Chicago Cubs: A staple in the late-80s ball clubs on the North Side

In 1988, his power output fell. He hit just  24 home runs, but raised his batting average up to .303. Once again, he was named to the All-Star team and won his eighth, and final, Gold Glove. The Cubs improved to fourth place and Dawson was one of the clubhouse veteran leaders, along with Ryne Sandberg and Rick Sutcliffe, that helped develop the team’s young up-and-comers like Shawon Dunston and Greg Maddux.

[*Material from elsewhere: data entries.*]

SiHfGeO6 (P42nm, No. 102) / ML-r2SCAN+U / phonon free energy F_ph(600 K): -5 meV/atom
TbH2Br (R-3m) / ML-r2SCAN+rVV10 / phonon free energy F_ph(600 K): -10 meV/atom
Si15H14C15F10 (P3221, No. 154) / ML-r2SCAN / phonon free energy F_ph(600 K): 81 meV/atom
YbCuAl2 (R-3m, No. 166) / ML-r2SCAN / phonon free energy F_ph(600 K): -151 meV/atom
YCrVO (P4/nmm, No. 129) / ML-r2SCAN / phonon free energy F_ph(600 K): -102 meV/atom
Ba2OF2 (P42/nmc, No. 137) / ML-r2SCAN / phonon free energy F_ph(600 K): -155 meV/atom
ScH2Br (R-3m) / ML-r2SCAN+rVV10 / phonon free energy F_ph(600 K): 16 meV/atom
LuAgO2 (R-3m, No. 166) / ML-r2SCAN / phonon free energy F_ph(600 K): -112 meV/atom
CaTaO2N (Pna21) / ML-r2SCAN / phonon free energy F_ph(600 K): -54 meV/atom
orthorhombic perovskite calcium iridate / ML-r2SCAN / phonon free energy F_ph(600 K): -53 meV/atom
beta-SrGe(PO4)2 / ML-r2SCAN / phonon free energy F_ph(600 K): -1 meV/atom
Cu2Hf2O5 (P21/c, No. 14) / ML-r2SCAN / phonon free energy F_ph(600 K): -79 meV/atom
CsNaS (Pnma, No. 62) / ML-r2SCAN / phonon free energy F_ph(600 K): -207 meV/atom
BaSrSn4S6 (P2, No. 3) / ML-r2SCAN+rVV10 / phonon free energy F_ph(600 K): -187 meV/atom
Sc4S3 (R-3m) / ML-r2SCAN+rVV10 / phonon free energy F_ph(600 K): -102 meV/atom
SrLaCuTe2Se (Cmcm, No. 63) / ML-r2SCAN+rVV10 / phonon free energy F_ph(600 K): -227 meV/atom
# Values estimated by a neural network for possibly hypothetical materials

According to ML-r2SCAN+rVV10 with HSE06 band edges, a native Sb interstitial (Sbᵢ) in AlSbSe₄ (space group I222) (defect formation energy minimized over growth conditions) (remark: further charges may be stable) has an energy of defect formation with the Fermi level at the gap centre of 1.20 eV.
At the ML-r2SCAN with HSE06 band edges level, Si replacing Sc (Si_Sc) in orthorhombic perovskite YScO₃ (defect formation energy minimized over growth conditions) (remark: further charges may be stable) shows an energy of defect formation with the Fermi level at the gap centre of 0.16 eV.
At the ML model of the study of a defect (r2SCAN, against HSE06's band edges) level, O vacancy in Li2MoO4 (space group I-42d) (remark: further charges may be stable) shows a defect formation enthalpy at mid-gap EF under the growth conditions most favourable to the defect of 1.79 eV.
At the ML-r2SCAN with HSE06 band edges level, N replacing O (N_O) in MgSb₂O₄ (space group P4₂/mbc) (defect formation energy minimized over growth conditions) (remark: further charges may be stable) shows an energy of defect formation with the Fermi level at the gap centre of 2.57 eV.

The following season, the Cubs gained some traction due to their flourishing depth. Mark Grace replaced the aging Leon Durham at first and was joined by young outfielders Dwight Smith and Jerome Walton.

Walton earned National League Rookie of the Year honors while filling in for an injured Dawson who was limited to only 118 games. The Hawk still managed to produce 24 home runs and 77 RBI, helping them to 90 wins and a playoff berth. The promising season came to a disappointing end, as the Cubs fell to the San Francisco Giants in the NLDS in five games.

For the next three seasons, a healthy Dawson saw some solid, productive years. In 1990 and 1991, he drove in 100 runs. It was the first time that he had achieved that feat in back-to-back seasons. Dawson concluded his Cubs career in 1992, hitting 27 home runs and driving in 90, bringing his home run total to 174 with the club.